There are a lot of technical challenges and complexity that comes with building a cloud native and distributed architecture. The way we develop backend software has fundamentally changed in the last 10 years. Managing a microservices architecture demands a lot of us to ensure observability and operational resiliency. But, did you also change the way you run your development teams?Sven will talk about Atlassian’s journey from a monolith to a multi-tenanted architecture and how it impacted the way the engineer teamwork. You will learn how we shifted to service ownership, moved to more autonomous teams (and its challenges), and established platform teams.

Chapters

Full transcript

The complete talk, organized by section.

Sven Peters

Let's get started here. I have 100-something slides in just 30 minutes, so be prepared.

Let's talk about microservice teams.

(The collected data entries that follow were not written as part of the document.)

ordered LiAl₀.₅Ga₀.₅Te₂ (I-4, No. 82) was studied in DFT (r2SCAN) (remark: doubtful: it includes the strain energy of another functional's geometry), where its E_form equals -0.8 eV/atom.

NbWC (P4/nmm) was studied in DFT (PBEsol), where its atomic volume equals 13 A^3/atom.

Pt₂Al₃ (P-3m1, No. 164) (+3% equibiaxial strain in (0001), other strain components zero) was studied in DFT (PBEsol), where its avg. NN distance r_NN equals 2.542 Å, its shortest Al–X distance (X in the first shell) equals 2.518 Å and its maximum first-shell Al–neighbour separation r_max equals 3.093 Å.

Within DFT (PBEsol), ZrMoC (I4₁md, No. 109) is found to have an electronic density of states near the Fermi level (within about 0.2 eV) of 0.577 states/eV per atom, a directionally averaged bare plasma frequency of 2.751 eV, a Drude ħω_p (ab-plane component) of 2.994 eV, a Drude plasma frequency for light polarized along c of 2.184 eV, a direction-averaged resistivity scaling figure of merit (ρ_0λ) of 17.50 10⁻¹⁶ Ω m² and an in-plane ρ_0 × λ (⊥ c) of 15.44 10⁻¹⁶ Ω m².

4H-metallic silver (initial space group P63/mmc) was studied in MACE-MPA-0 (machine-learned potential), where its structural energy difference ΔE relative to the fcc phase equals 1.01 meV/atom.

c-boron monoarsenide (+3% [111] uniaxial strain) was studied in HSE06@PBE, where its theoretical minimum direct band gap equals 3.516 eV. When unstrained BAs (zinc blende, F-43m) is measured, the smallest direct gap is 4.12 eV (300 K, spectroscopic ellipsometry).

Within GW (G₀W₀@PBE), BaMg₂Sb₂ (P-3m1, No. 164) (external pressure of 1.5 GPa) is found to have a theoretical minimum direct band gap of 2.149 eV.

Within DFT (PBE), fcc calcium metal is found to have an electronic density of states near the Fermi level (within about 0.4 eV) of 1.188 states/eV per atom.

Within TPSS, GaBAs₂ (P-4m2, No. 115) (remark: doubtful: the cell and its end members may not have kept one structure) is found to have a GaAs–BAs mixing energy (F-43m endmembers as reference) of 186.6 meV/atom.

Within DFT (LDA), B2AsN (P-4m2) is found to have a shear modulus (VRH average) of 183.6 GPa, an isotropic Young's modulus in the Voigt–Reuss–Hill (VRH) scheme of 429.4 GPa, a highest zone-center phonon frequency of the computed cell of 953.3 1/cm, a BN–BAs mixing energy (F-43m endmembers as reference) of 722.8 meV/atom, a Hill-averaged Poisson ratio of 0.170 and an aggregate compressional wave velocity V_P of 9.653 km s⁻¹.

Within DFT (PBEsol), ordered Sr₀.₇₅Ca₀.₂₅Te (Pm-3m, No. 221) is found to have a polycrystalline shear wave velocity of 2.161 km s⁻¹ and an elastic Debye temperature θ_D of 218.4 K.

AgAl (P-3m1) was studied in DFT (PBEsol), where its ρ × λ parallel to the c axis equals 16.12 10⁻¹⁶ Ω m².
Simulation summary

formula	space group	method	energy of the lowest competing structure found relative to the crystal (both relaxed with a machine-learned potential only) [meV/atom]
IrZnGa	#43	the learned potential PET-MAD	9
SrCa(CO3)2	R-3	the learned potential PET-MAD	0.0
LiBaCl₃	#63	the learned potential PET-MAD	-6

This is actually our story from Atlassian. I'm a DevOps advocate at Atlassian, and this is how we actually went to the cloud and thought, "Oh, technically everything goes smooth" — but then realized how we needed to change the teams: how they work, what that means. Because we went from a monolith application to a microservice architecture. But what we realized is that teams needed to change too, and that takes much longer than just the technical migration. Actually, the team migration took much longer. You'll see that through our journey.

Our journey — 2002 to today

I'd start with guiding you a little bit through our journey, from monolith to microservices.

2002 — Jira. It started in the year 2002, when our founder wrote the first lines of code for Jira. At that time, Jira was downloaded by companies, installed on their server, run on their server. We didn't have anything to do with the IT infrastructure. We didn't send out CDs at that time, but people could download the software.

2004 — Confluence. Two years later, they wrote Confluence. Everyone's happy.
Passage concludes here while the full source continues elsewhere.